We are autonomous if we are independent and self-reliant. If we talk about a robotic or unmanned autonomous system, does this mean that the robot is likewise independent and self-reliant? To determine the extent to which a system may actually act without human influence is essential for many questions in the area of autonomy.

Pascal Vörös and Elianne Egli, armasuisse Science and Technology

Excerpt of the video on slaughterbots. In the foreground, a speaker can be seen on the stage, while in the background a nano drone is shown.
The slaughterbot video was published on YouTube on 12 November 2017 by the Future of Life Institute and Stuart Russell, a professor of computer science in Berkeley, and has reached over three million views to date.
© IEEE Spectrum

The debate on unmanned, autonomous systems culminates in the questions surrounding the «Lethal Autonomous Weapons Systems (LAWS)» and has been ongoing at an international level for many years.

In May of this year, a veritable wave of media broke out around the deployment of a Turkish attack drone Kargu-2 in the war zone in Libya. An UNO report suggests that a drone could have autonomously attacked a human for the first time. Numerous media sources picked up the ball and posed the question of whether we have arrived in the era of the so-called «killer robots». However, the Turkish manufacturer STM subsequently denied that the drone can execute completely autonomous attacks.

As a part of the technology centre of the DDPS, armasuisse Science and Technology, the Swiss Drone and Robotics Centre (SDRC) deals intensively with the current and future applications of unmanned, mobile systems. In this armasuisse Insights article, we would like to give you a brief insight into the complexity of the topic «Autonomy in robotics» (cf. (

How autonomous is a robot? – 1. Looking outwards 

One of the most referenced classification systems in the autonomy literature for unmanned systems is the ALFUS (Autonomy Level for Unmanned Systems) Framework. This has existed since 2004 and development has been ongoing since then. Three core elements are key here for assessing autonomy: the environment complexity, the mission complexity and the dependency on human operators.

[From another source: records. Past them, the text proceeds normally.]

Relaxed structures: Au3Cu

In Au3Cu, one Au atom in 24 was replaced by Al, Sn or Pb. All runs used one cell of 32 atoms, in which the atoms and the lattice relaxed.

Al substituting for Au in Au3Cu (Pm-3m), 1 in 24, relaxed in r2SCAN:
{"group": "P4/mmm", "cell": {"a": 8.073, "c": 7.88}, "sites": [["Al", "1a", 0, 0, 0], ["Au", "1b", 0, 0, 0.5], ["Au", "1c", 0.5, 0.5, 0], ["Au", "1d", 0.5, 0.5, 0.5], ["Au", "2e", 0, 0.5, 0.5], ["Au", "2f", 0, 0.5, 0], ["Au", "8s", 0, 0.2456, 0.2395], ["Au", "8t", 0.249, 0.5, 0.2525], ["Cu", "4j", 0.2527, 0.2527, 0], ["Cu", "4k", 0.2477, 0.2477, 0.5]]}

Al substituting for Au in Au3Cu (Pm-3m), 1 in 24, relaxed in PBEsol:
{"group": "P4/mmm", "cell": {"a": 7.971, "c": 7.874}, "sites": [["Al", "1a", 0, 0, 0], ["Au", "1b", 0, 0, 0.5], ["Au", "1c", 0.5, 0.5, 0], ["Au", "1d", 0.5, 0.5, 0.5], ["Au", "2e", 0, 0.5, 0.5], ["Au", "2f", 0, 0.5, 0], ["Au", "8s", 0, 0.2463, 0.241], ["Au", "8t", 0.2491, 0.5, 0.2522], ["Cu", "4j", 0.2526, 0.2526, 0], ["Cu", "4k", 0.2479, 0.2479, 0.5]]}

Al substituting for Au in Au3Cu (Pm-3m), 1 in 24, relaxed in HISS:
{"group": "P4/mmm", "cell": {"a": 8.077, "c": 7.92}, "sites": [["Al", "1a", 0, 0, 0], ["Au", "1b", 0, 0, 0.5], ["Au", "1c", 0.5, 0.5, 0], ["Au", "1d", 0.5, 0.5, 0.5], ["Au", "2e", 0, 0.5, 0.5], ["Au", "2f", 0, 0.5, 0], ["Au", "8s", 0, 0.2459, 0.2402], ["Au", "8t", 0.2491, 0.5, 0.2522], ["Cu", "4j", 0.253, 0.253, 0], ["Cu", "4k", 0.2479, 0.2479, 0.5]]}

Al substituting for Au in Au3Cu (Pm-3m), 1 in 24, relaxed in HSE06:
{"group": "P4/mmm", "cell": {"a": 8.089, "c": 7.92}, "sites": [["Al", "1a", 0, 0, 0], ["Au", "1b", 0, 0, 0.5], ["Au", "1c", 0.5, 0.5, 0], ["Au", "1d", 0.5, 0.5, 0.5], ["Au", "2e", 0, 0.5, 0.5], ["Au", "2f", 0, 0.5, 0], ["Au", "8s", 0, 0.2458, 0.24], ["Au", "8t", 0.249, 0.5, 0.2523], ["Cu", "4j", 0.2531, 0.2531, 0], ["Cu", "4k", 0.2478, 0.2478, 0.5]]}

Sn substituting for Au in Au3Cu (Pm-3m), 1 in 24, relaxed in r2SCAN:
{"group": "P4/mmm", "cell": {"a": 8.049, "c": 8.042}, "sites": [["Au", "1b", 0, 0, 0.5], ["Au", "1c", 0.5, 0.5, 0], ["Au", "1d", 0.5, 0.5, 0.5], ["Au", "2e", 0, 0.5, 0.5], ["Au", "2f", 0, 0.5, 0], ["Au", "8s", 0, 0.2513, 0.2503], ["Au", "8t", 0.2504, 0.5, 0.251], ["Cu", "4j", 0.2559, 0.2559, 0], ["Cu", "4k", 0.2504, 0.2504, 0.5], ["Sn", "1a", 0, 0, 0]]}

Sn substituting for Au in Au3Cu (Pm-3m), 1 in 24, relaxed in PBEsol:
{"group": "P4/mmm", "cell": {"a": 7.97, "c": 7.989}, "sites": [["Au", "1b", 0, 0, 0.5], ["Au", "1c", 0.5, 0.5, 0], ["Au", "1d", 0.5, 0.5, 0.5], ["Au", "2e", 0, 0.5, 0.5], ["Au", "2f", 0, 0.5, 0], ["Au", "8s", 0, 0.2513, 0.2506], ["Au", "8t", 0.2503, 0.5, 0.2511], ["Cu", "4j", 0.2555, 0.2555, 0], ["Cu", "4k", 0.2504, 0.2504, 0.5], ["Sn", "1a", 0, 0, 0]]}

Sn substituting for Au in Au3Cu (Pm-3m), 1 in 24, relaxed in HISS:
{"group": "P4/mmm", "cell": {"a": 8.054, "c": 8.073}, "sites": [["Au", "1b", 0, 0, 0.5], ["Au", "1c", 0.5, 0.5, 0], ["Au", "1d", 0.5, 0.5, 0.5], ["Au", "2e", 0, 0.5, 0.5], ["Au", "2f", 0, 0.5, 0], ["Au", "8s", 0, 0.2512, 0.2498], ["Au", "8t", 0.2504, 0.5, 0.2509], ["Cu", "4j", 0.2552, 0.2552, 0], ["Cu", "4k", 0.2502, 0.2502, 0.5], ["Sn", "1a", 0, 0, 0]]}

Sn substituting for Au in Au3Cu (Pm-3m), 1 in 24, relaxed in HSE06:
{"group": "P4/mmm", "cell": {"a": 8.066, "c": 8.078}, "sites": [["Au", "1b", 0, 0, 0.5], ["Au", "1c", 0.5, 0.5, 0], ["Au", "1d", 0.5, 0.5, 0.5], ["Au", "2e", 0, 0.5, 0.5], ["Au", "2f", 0, 0.5, 0], ["Au", "8s", 0, 0.2513, 0.2501], ["Au", "8t", 0.2504, 0.5, 0.2509], ["Cu", "4j", 0.2555, 0.2555, 0], ["Cu", "4k", 0.2503, 0.2503, 0.5], ["Sn", "1a", 0, 0, 0]]}

Pb substituting for Au in Au3Cu (Pm-3m), 1 in 24, relaxed in r2SCAN:
{"group": "P4/mmm", "cell": {"a": 8.051, "c": 8.112}, "sites": [["Au", "1b", 0, 0, 0.5], ["Au", "1c", 0.5, 0.5, 0], ["Au", "1d", 0.5, 0.5, 0.5], ["Au", "2e", 0, 0.5, 0.5], ["Au", "2f", 0, 0.5, 0], ["Au", "8s", 0, 0.2536, 0.2558], ["Au", "8t", 0.2507, 0.5, 0.2507], ["Cu", "4j", 0.2599, 0.2599, 0], ["Cu", "4k", 0.252, 0.252, 0.5], ["Pb", "1a", 0, 0, 0]]}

The graphic shows how the autonomous ability for unmanned systems is captured in three dimensions in the model: 1) Independence from humans: To what extent the system can act with or without minimum human intervention; 2) complexity of the mission: how complex are the missions which the unmanned system can perform; and 3) complexity of the environment: how difficult is the mission environment. Today’ lawnmower robots and vacuum robots are for example, relatively independent of humans (at least, once they have been installed and calibrated). They exercise a few functions in a relatively static, simple and flat environment. The comparatively simple command structures require only a few parameters to be set. Overall, such robots therefore have a deep autonomy (green curve). If we take, for example, the Swiss walking robot ANYmal on an inspection mission, it is also relatively independent of humans. However, it is also capable of acting in the complex environments of industrial plants and rough terrains, to notice details in its environment and to avoid obstacles. The sensors offer visual, thermal and acoustic insights for status monitoring and are used for scanning the environment for precise positioning of the robot. Algorithms based on artificial intelligence analyse the environment and recognise anomalies. These are then reported to the technicians, who can initiate further actions.  ANYmal therefore has a much higher level of autonomy (orange curve). We will return to the last, red curve further below. 

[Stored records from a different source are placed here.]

Relaxed structures: VCo3

In VCo3, one Co atom in 24 was replaced by Cd or Pb. All runs used one cell of 32 atoms, in which the atoms and the lattice relaxed.

Cd substituting for Co in VCo3 (Pm-3m), 1 in 24, relaxed in r2SCAN:
{"group": "P4/mmm", "cell": {"a": 7.047, "c": 6.95}, "sites": [["Cd", "1a", 0, 0, 0], ["Co", "1b", 0, 0, 0.5], ["Co", "1c", 0.5, 0.5, 0], ["Co", "1d", 0.5, 0.5, 0.5], ["Co", "2e", 0, 0.5, 0.5], ["Co", "2f", 0, 0.5, 0], ["Co", "8s", 0, 0.2575, 0.2578], ["Co", "8t", 0.2514, 0.5, 0.2513], ["V", "4j", 0.2638, 0.2638, 0], ["V", "4k", 0.2487, 0.2487, 0.5]]}

Cd substituting for Co in VCo3 (Pm-3m), 1 in 24, relaxed in PBEsol:
{"group": "P4/mmm", "cell": {"a": 7.02, "c": 6.938}, "sites": [["Cd", "1a", 0, 0, 0], ["Co", "1b", 0, 0, 0.5], ["Co", "1c", 0.5, 0.5, 0], ["Co", "1d", 0.5, 0.5, 0.5], ["Co", "2e", 0, 0.5, 0.5], ["Co", "2f", 0, 0.5, 0], ["Co", "8s", 0, 0.2573, 0.2576], ["Co", "8t", 0.2512, 0.5, 0.2511], ["V", "4j", 0.2637, 0.2637, 0], ["V", "4k", 0.2486, 0.2486, 0.5]]}

Cd substituting for Co in VCo3 (Pm-3m), 1 in 24, relaxed in r2SCAN+SOC:
{"group": "P4/mmm", "cell": {"a": 7.045, "c": 6.951}, "sites": [["Cd", "1a", 0, 0, 0], ["Co", "1b", 0, 0, 0.5], ["Co", "1c", 0.5, 0.5, 0], ["Co", "1d", 0.5, 0.5, 0.5], ["Co", "2e", 0, 0.5, 0.5], ["Co", "2f", 0, 0.5, 0], ["Co", "8s", 0, 0.2573, 0.2577], ["Co", "8t", 0.2513, 0.5, 0.2513], ["V", "4j", 0.2638, 0.2638, 0], ["V", "4k", 0.2487, 0.2487, 0.5]]}

Cd substituting for Co in VCo3 (Pm-3m), 1 in 24, relaxed in HSE06:
{"group": "P4/mmm", "cell": {"a": 7.011, "c": 6.922}, "sites": [["Cd", "1a", 0, 0, 0], ["Co", "1b", 0, 0, 0.5], ["Co", "1c", 0.5, 0.5, 0], ["Co", "1d", 0.5, 0.5, 0.5], ["Co", "2e", 0, 0.5, 0.5], ["Co", "2f", 0, 0.5, 0], ["Co", "8s", 0, 0.2577, 0.2587], ["Co", "8t", 0.2515, 0.5, 0.2511], ["V", "4j", 0.2643, 0.2643, 0], ["V", "4k", 0.2484, 0.2484, 0.5]]}

Cd substituting for Co in VCo3 (Pm-3m), 1 in 24, relaxed in HSEsol:
{"group": "P4/mmm", "cell": {"a": 6.949, "c": 6.857}, "sites": [["Cd", "1a", 0, 0, 0], ["Co", "1b", 0, 0, 0.5], ["Co", "1c", 0.5, 0.5, 0], ["Co", "1d", 0.5, 0.5, 0.5], ["Co", "2e", 0, 0.5, 0.5], ["Co", "2f", 0, 0.5, 0], ["Co", "8s", 0, 0.2575, 0.2587], ["Co", "8t", 0.2516, 0.5, 0.2511], ["V", "4j", 0.2642, 0.2642, 0], ["V", "4k", 0.2484, 0.2484, 0.5]]}

Pb substituting for Co in VCo3 (Pm-3m), 1 in 24, relaxed in r2SCAN:
{"group": "P4/mmm", "cell": {"a": 7.078, "c": 6.965}, "sites": [["Co", "1b", 0, 0, 0.5], ["Co", "1c", 0.5, 0.5, 0], ["Co", "1d", 0.5, 0.5, 0.5], ["Co", "2e", 0, 0.5, 0.5], ["Co", "2f", 0, 0.5, 0], ["Co", "8s", 0, 0.26, 0.2597], ["Co", "8t", 0.2514, 0.5, 0.2516], ["Pb", "1a", 0, 0, 0], ["V", "4j", 0.2681, 0.2681, 0], ["V", "4k", 0.2488, 0.2488, 0.5]]}

Pb substituting for Co in VCo3 (Pm-3m), 1 in 24, relaxed in PBEsol:
{"group": "P4/mmm", "cell": {"a": 7.053, "c": 6.951}, "sites": [["Co", "1b", 0, 0, 0.5], ["Co", "1c", 0.5, 0.5, 0], ["Co", "1d", 0.5, 0.5, 0.5], ["Co", "2e", 0, 0.5, 0.5], ["Co", "2f", 0, 0.5, 0], ["Co", "8s", 0, 0.2601, 0.2594], ["Co", "8t", 0.2513, 0.5, 0.2514], ["Pb", "1a", 0, 0, 0], ["V", "4j", 0.268, 0.268, 0], ["V", "4k", 0.2485, 0.2485, 0.5]]}

Pb substituting for Co in VCo3 (Pm-3m), 1 in 24, relaxed in r2SCAN+SOC:
{"group": "P4/mmm", "cell": {"a": 7.075, "c": 6.967}, "sites": [["Co", "1b", 0, 0, 0.5], ["Co", "1c", 0.5, 0.5, 0], ["Co", "1d", 0.5, 0.5, 0.5], ["Co", "2e", 0, 0.5, 0.5], ["Co", "2f", 0, 0.5, 0], ["Co", "8s", 0, 0.2597, 0.2596], ["Co", "8t", 0.2514, 0.5, 0.2517], ["Pb", "1a", 0, 0, 0], ["V", "4j", 0.268, 0.268, 0], ["V", "4k", 0.2488, 0.2488, 0.5]]}

Pb substituting for Co in VCo3 (Pm-3m), 1 in 24, relaxed in HSE06:
{"group": "P4/mmm", "cell": {"a": 7.042, "c": 6.925}, "sites": [["Co", "1b", 0, 0, 0.5], ["Co", "1c", 0.5, 0.5, 0], ["Co", "1d", 0.5, 0.5, 0.5], ["Co", "2e", 0, 0.5, 0.5], ["Co", "2f", 0, 0.5, 0], ["Co", "8s", 0, 0.2595, 0.2596], ["Co", "8t", 0.2515, 0.5, 0.2518], ["Pb", "1a", 0, 0, 0], ["V", "4j", 0.2689, 0.2689, 0], ["V", "4k", 0.2482, 0.2482, 0.5]]}

Pb substituting for Co in VCo3 (Pm-3m), 1 in 24, relaxed in HSEsol:
{"group": "P4/mmm", "cell": {"a": 6.977, "c": 6.868}, "sites": [["Co", "1b", 0, 0, 0.5], ["Co", "1c", 0.5, 0.5, 0], ["Co", "1d", 0.5, 0.5, 0.5], ["Co", "2e", 0, 0.5, 0.5], ["Co", "2f", 0, 0.5, 0], ["Co", "8s", 0, 0.2594, 0.2596], ["Co", "8t", 0.2514, 0.5, 0.2517], ["Pb", "1a", 0, 0, 0], ["V", "4j", 0.2689, 0.2689, 0], ["V", "4k", 0.2483, 0.2483, 0.5]]}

How autonomous is a robot? – 2. Looking inwards

As part of a research project, the SDRC is working on a multi-dimensional system for autonomy classification independent of the mission and environment complexity. This has given rise to the SPDA model, in which the level of autonomy of a system is determined by its characteristics in the dimensions Sense, Plan, Decide and Act. The systems can then be classified into one of the four autonomy levels Manual, Automatic, Semi-autonomous and Autonomous.

Sense: Information intake and classification; further processing into an environmental model; contains the «orientation ability» of a system

Plan: Analysis, valuation and interpretation of the environment model; derivation of courses of action; assessment and prioritisation with several courses of action; contains the «situation awareness» of a system

Decide: Selection and activation of the course of action to be executed; digital decision: «Go» or «No go»; contains the «decision-making ability» of a system

Act: Execution of the selected course of action; contains the «capacity to act» of a system

Level of autonomy using the fictitious example of the «slaugtherbot» 

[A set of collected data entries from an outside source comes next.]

Relaxed structures: Cd2ZnSSe2

Films of Cd2ZnSSe2 with (100) faces were cut to different thicknesses. Each has the bulk's composition, and bare surfaces. Indices refer to the conventional cell of the ordered crystal (I-4m2). The in-plane lattice was held at the bulk's, and all atoms relaxed.

Cd2ZnSSe2 (I-4m2), relaxed in r2SCAN+D3(BJ):
{"group": "I-4m2", "cell": {"a": 4.125, "c": 17.736}, "sites": [["Cd", "4e", 0, 0, 0.333], ["S", "2c", 0, 0.5, 0.25], ["Se", "4f", 0, 0.5, 0.5755], ["Zn", "2a", 0, 0, 0]]}

The (100) surface of Cd2ZnSSe2 (I-4m2), 4.2 Å film, relaxed in r2SCAN:
12
Lattice="4.1485 0 0 0 17.8217 0 0 0 15.0974" pbc="T T F"
Se 0 16.417 6.11
Se 0 9.876 6.23
S 0 4.241 6.705
Cd 2.074 15.186 7.026
Zn 2.074 9.068 7.207
Cd 2.074 3.132 7.476
Cd 0 12.043 7.621
Zn 0 0.157 7.89
Cd 0 6.275 8.071
S 2.074 13.152 8.392
Se 2.074 0.965 8.867
Se 2.074 7.506 8.988

The (100) surface of Cd2ZnSSe2 (I-4m2), 4.2 Å film, relaxed in PBE:
12
Lattice="4.1948 0 0 0 17.9661 0 0 0 15.0974" pbc="T T F"
Se 0 16.539 6.106
Se 0 9.978 6.213
S 0 4.276 6.685
Cd 2.097 15.292 7.015
Zn 2.097 9.141 7.196
Cd 2.097 3.165 7.461
Cd 0 12.148 7.637
Zn 0 0.158 7.901
Cd 0 6.309 8.083
S 2.097 13.259 8.412
Se 2.097 0.995 8.884
Se 2.097 7.556 8.992

The (100) surface of Cd2ZnSSe2 (I-4m2), 4.2 Å film, relaxed in r2SCAN+D3(BJ):
12
Lattice="4.1259 0 0 0 17.7317 0 0 0 15.0974" pbc="T T F"
Se 0 16.345 6.095
Se 0 9.823 6.214
S 0 4.224 6.689
Cd 2.063 15.109 7.025
Zn 2.063 9.018 7.205
Cd 2.063 3.109 7.473
Cd 0 11.975 7.624
Zn 0 0.152 7.892
Cd 0 6.243 8.072
S 2.063 13.089 8.409
Se 2.063 0.958 8.883
Se 2.063 7.479 9.002

The (100) surface of Cd2ZnSSe2 (I-4m2), 6.3 Å film, relaxed in r2SCAN:
18
Lattice="4.1485 0 0 0 17.8217 0 0 0 17.1948" pbc="T T F"
Se 0 10.243 6.314
S 0 4.43 6.417
Se 0 16.445 6.417
Cd 2.074 3.183 6.888
Zn 2.074 9.18 6.934
Cd 2.074 15.04 6.948
Se 2.074 1.188 8.597
Cd 0 5.746 8.597
Se 2.074 7.428 8.597
Cd 0 11.614 8.597
S 2.074 13.145 8.597
Zn 0 17.595 8.597
Cd 2.074 15.04 10.246
Cd 2.074 3.183 10.307
Zn 2.074 9.18 10.261
S 0 4.43 10.778
Se 0 16.445 10.778
Se 0 10.243 10.881

The (100) surface of Cd2ZnSSe2 (I-4m2), 6.3 Å film, relaxed in PBE:
18
Lattice="4.1948 0 0 0 17.9661 0 0 0 17.1948" pbc="T T F"
Se 0 10.337 6.292
S 0 4.461 6.395
Se 0 16.575 6.388
Cd 2.097 3.212 6.866
Zn 2.097 9.252 6.916
Cd 2.097 15.163 6.926
Se 2.097 1.201 8.597
Cd 0 5.783 8.597
Se 2.097 7.477 8.597
Cd 0 11.72 8.597
S 2.097 13.26 8.597
Zn 0 17.73 8.597
Cd 2.097 3.212 10.328
Zn 2.097 9.252 10.278
Cd 2.097 15.163 10.268
S 0 4.461 10.8
Se 0 16.575 10.807
Se 0 10.337 10.903

The (100) surface of Cd2ZnSSe2 (I-4m2), 6.3 Å film, relaxed in r2SCAN+D3(BJ):
18
Lattice="4.1259 0 0 0 17.7317 0 0 0 17.1948" pbc="T T F"
Se 0 10.2 6.305
S 0 4.42 6.408
Se 0 16.371 6.413
Cd 2.063 3.164 6.885
Zn 2.063 9.132 6.93
Cd 2.063 14.957 6.948
Se 2.063 1.183 8.597
Cd 0 5.71 8.597
Se 2.063 7.394 8.597
Cd 0 11.541 8.597
S 2.063 13.074 8.597
Zn 0 17.5 8.597
Cd 2.063 14.957 10.247
Cd 2.063 3.164 10.309
Zn 2.063 9.132 10.264
S 0 4.42 10.786
Se 0 16.371 10.782
Se 0 10.2 10.89

The (100) surface of Cd2ZnSSe2 (I-4m2), 8.4 Å film, relaxed in r2SCAN:
24
Lattice="4.1485 0 0 0 17.8217 0 0 0 19.2922" pbc="T T F"
S 0 4.503 6.314
Se 0 16.367 6.345
Se 0 10.189 6.39
Cd 2.074 3.298 6.909
Zn 2.074 9.196 7.133
Cd 2.074 15.085 7.158
Zn 0 17.717 8.347
Cd 0 5.852 8.418
Se 2.074 1.264 8.525
Cd 0 11.709 8.533
Se 2.074 7.465 8.801
S 2.074 13.195 8.771
S 0 4.284 10.521
Se 0 16.376 10.492
Cd 2.074 2.798 10.759
Se 0 10.175 10.767
Zn 2.074 8.806 10.945
Cd 2.074 14.763 10.874
Cd 0 6.174 12.134
Zn 0 0.286 12.159
Cd 0 12.209 12.383
Se 2.074 1.278 12.903
Se 2.074 7.457 12.947
S 2.074 13.414 12.978

The (100) surface of Cd2ZnSSe2 (I-4m2), 8.4 Å film, relaxed in PBE:
24
Lattice="4.1948 0 0 0 17.9661 0 0 0 19.2922" pbc="T T F"
S 0 4.535 6.292
Se 0 10.289 6.349
Se 0 16.494 6.307
Cd 2.097 3.322 6.874
Zn 2.097 9.271 7.095
Cd 2.097 15.194 7.107
Zn 0 17.857 8.334
Cd 0 5.897 8.414
Se 2.097 1.278 8.516
Cd 0 11.813 8.518
S 2.097 13.306 8.748
Se 2.097 7.523 8.783
S 0 4.323 10.544
Se 0 16.506 10.509
Cd 2.097 2.83 10.774
Se 0 10.261 10.776
Cd 2.097 14.88 10.878
Zn 2.097 8.874 10.958
Zn 0 0.288 12.197
Cd 0 6.211 12.185
Cd 0 12.305 12.419
Se 2.097 1.306 12.943
Se 2.097 7.511 12.985
S 2.097 13.518 13

The (100) surface of Cd2ZnSSe2 (I-4m2), 8.4 Å film, relaxed in r2SCAN+D3(BJ):
24
Lattice="4.1259 0 0 0 17.7317 0 0 0 19.2922" pbc="T T F"
S 0 4.497 6.304
Se 0 16.283 6.338
Se 0 10.139 6.388
Cd 2.063 3.286 6.911
Zn 2.063 9.148 7.144
Cd 2.063 15.002 7.169
Zn 0 17.626 8.338
Cd 0 5.822 8.416
Se 2.063 1.259 8.523
Cd 0 11.64 8.537
Se 2.063 7.43 8.815
S 2.063 13.124 8.784
S 0 4.259 10.508
Se 0 16.296 10.477
Cd 2.063 2.774 10.755
Se 0 10.125 10.769
Cd 2.063 14.688 10.876
Zn 2.063 8.76 10.954
Zn 0 0.282 12.148
Cd 0 6.136 12.124
Cd 0 12.152 12.381
Se 2.063 1.274 12.904
Se 2.063 7.418 12.955
S 2.063 13.363 12.988

The (100) surface of Cd2ZnSSe2 (I-4m2), 10.5 Å film, relaxed in r2SCAN:
30
Lattice="4.1485 0 0 0 17.8217 0 0 0 21.3896" pbc="T T F"
Se 0 10.226 6.303
S 0 4.482 6.421
Se 0 16.512 6.444
Cd 2.074 3.269 6.958
Zn 2.074 9.215 7.013
Cd 2.074 15.166 7.097
Cd 0 5.833 8.547
Cd 0 11.718 8.475
Se 2.074 1.258 8.609
S 2.074 13.211 8.625
Zn 0 17.706 8.565
Se 2.074 7.476 8.671
Cd 2.074 2.893 10.695
S 0 4.397 10.695
Zn 2.074 8.86 10.695
Se 0 10.227 10.695
Cd 2.074 14.705 10.695
Se 0 16.374 10.695
Se 2.074 7.476 12.719
Se 2.074 1.258 12.78
Cd 0 5.833 12.843
S 2.074 13.211 12.765
Zn 0 17.706 12.825
Cd 0 11.718 12.915
Cd 2.074 15.166 14.293
Cd 2.074 3.269 14.431
Zn 2.074 9.215 14.377
Se 0 16.512 14.945
S 0 4.482 14.969
Se 0 10.226 15.087

The (100) surface of Cd2ZnSSe2 (I-4m2), 10.5 Å film, relaxed in PBE:
30
Lattice="4.1948 0 0 0 17.9661 0 0 0 21.3896" pbc="T T F"
Se 0 10.324 6.257
S 0 4.516 6.379
Se 0 16.634 6.393
Cd 2.097 3.297 6.91
Zn 2.097 9.289 6.971
Cd 2.097 15.277 7.046
Cd 0 5.874 8.526
Cd 0 11.823 8.453
Zn 0 17.847 8.535
Se 2.097 1.274 8.583
Se 2.097 7.529 8.648
S 2.097 13.323 8.606
Cd 2.097 2.919 10.695
S 0 4.43 10.695
Zn 2.097 8.932 10.695
Se 0 10.316 10.695
Cd 2.097 14.83 10.695
Se 0 16.508 10.695
Se 2.097 7.529 12.741
Se 2.097 1.274 12.806
S 2.097 13.323 12.784
Cd 0 5.874 12.864
Cd 0 11.823 12.936
Zn 0 17.847 12.855
Cd 2.097 15.277 14.343
Zn 2.097 9.289 14.419
Cd 2.097 3.297 14.48
S 0 4.516 15.011
Se 0 16.634 14.996
Se 0 10.324 15.133

The (100) surface of Cd2ZnSSe2 (I-4m2), 10.5 Å film, relaxed in r2SCAN+D3(BJ):
30
Lattice="4.1259 0 0 0 17.7317 0 0 0 21.3896" pbc="T T F"
Se 0 10.179 6.3
S 0 4.469 6.42
Se 0 16.44 6.448
Cd 2.063 3.249 6.967
Zn 2.063 9.167 7.018
Cd 2.063 15.088 7.108
Cd 0 11.65 8.479
Se 2.063 1.252 8.62
Cd 0 5.799 8.551
S 2.063 13.141 8.632
Zn 0 17.614 8.574
Se 2.063 7.439 8.679
Cd 2.063 2.88 10.695
S 0 4.379 10.695
Zn 2.063 8.815 10.695
Se 0 10.177 10.695
Cd 2.063 14.624 10.695
Se 0 16.29 10.695
Se 2.063 7.439 12.711
Se 2.063 1.252 12.769
Cd 0 5.799 12.838
S 2.063 13.141 12.758
Zn 0 17.614 12.816
Cd 0 11.65 12.911
Cd 2.063 15.088 14.282
Cd 2.063 3.249 14.422
Zn 2.063 9.167 14.371
Se 0 16.44 14.942
S 0 4.469 14.97
Se 0 10.179 15.089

But how are systems specifically classified into the different autonomy levels? Perhaps you remember the fictitious slaughterbot video, in which nano drones selectively eliminate human targets. We have attempted below to classify the functions of the nano drone in the slaughterbot film in an exemplary and simplified form along the SPDA scheme. 

We have identified three main functions for the nano drone to fulfil its task: 

  1. Flight
  2. Target recognition
  3. Attack

In accordance with the SPDA model and based on the information in the film and our interpretations, we have determined the level of autonomy of these three main functions as follows:

Functional autonomy of the flight

The nano drone flies independently of the autopilot. This can calculate the movement of the drone using information from the integrated sensors. An on-board computer recognises the environment surrounding the drone and keeps it a minimum distance from the ground and from obstacles during the flight. This also applies for movable obstacles, which the drone avoids accordingly. The human operator can start the drone by gestures (hurl into the air) and control it (hold out a hand and the drone lands on it). Furthermore, the pictures suggest that the drone flies within a predefined space and has various different flight phases (such as search and destroy; hover, landing manoeuvre, etc.).
The dimensions Sense, Decide and Act are accepted by the system’s computer. Only in the dimension «Plan» does the human come into play, by gesturing the drone to automatically complete specific flight manoeuvres. The level of autonomy of the flight function is thus «Semi-autonomous».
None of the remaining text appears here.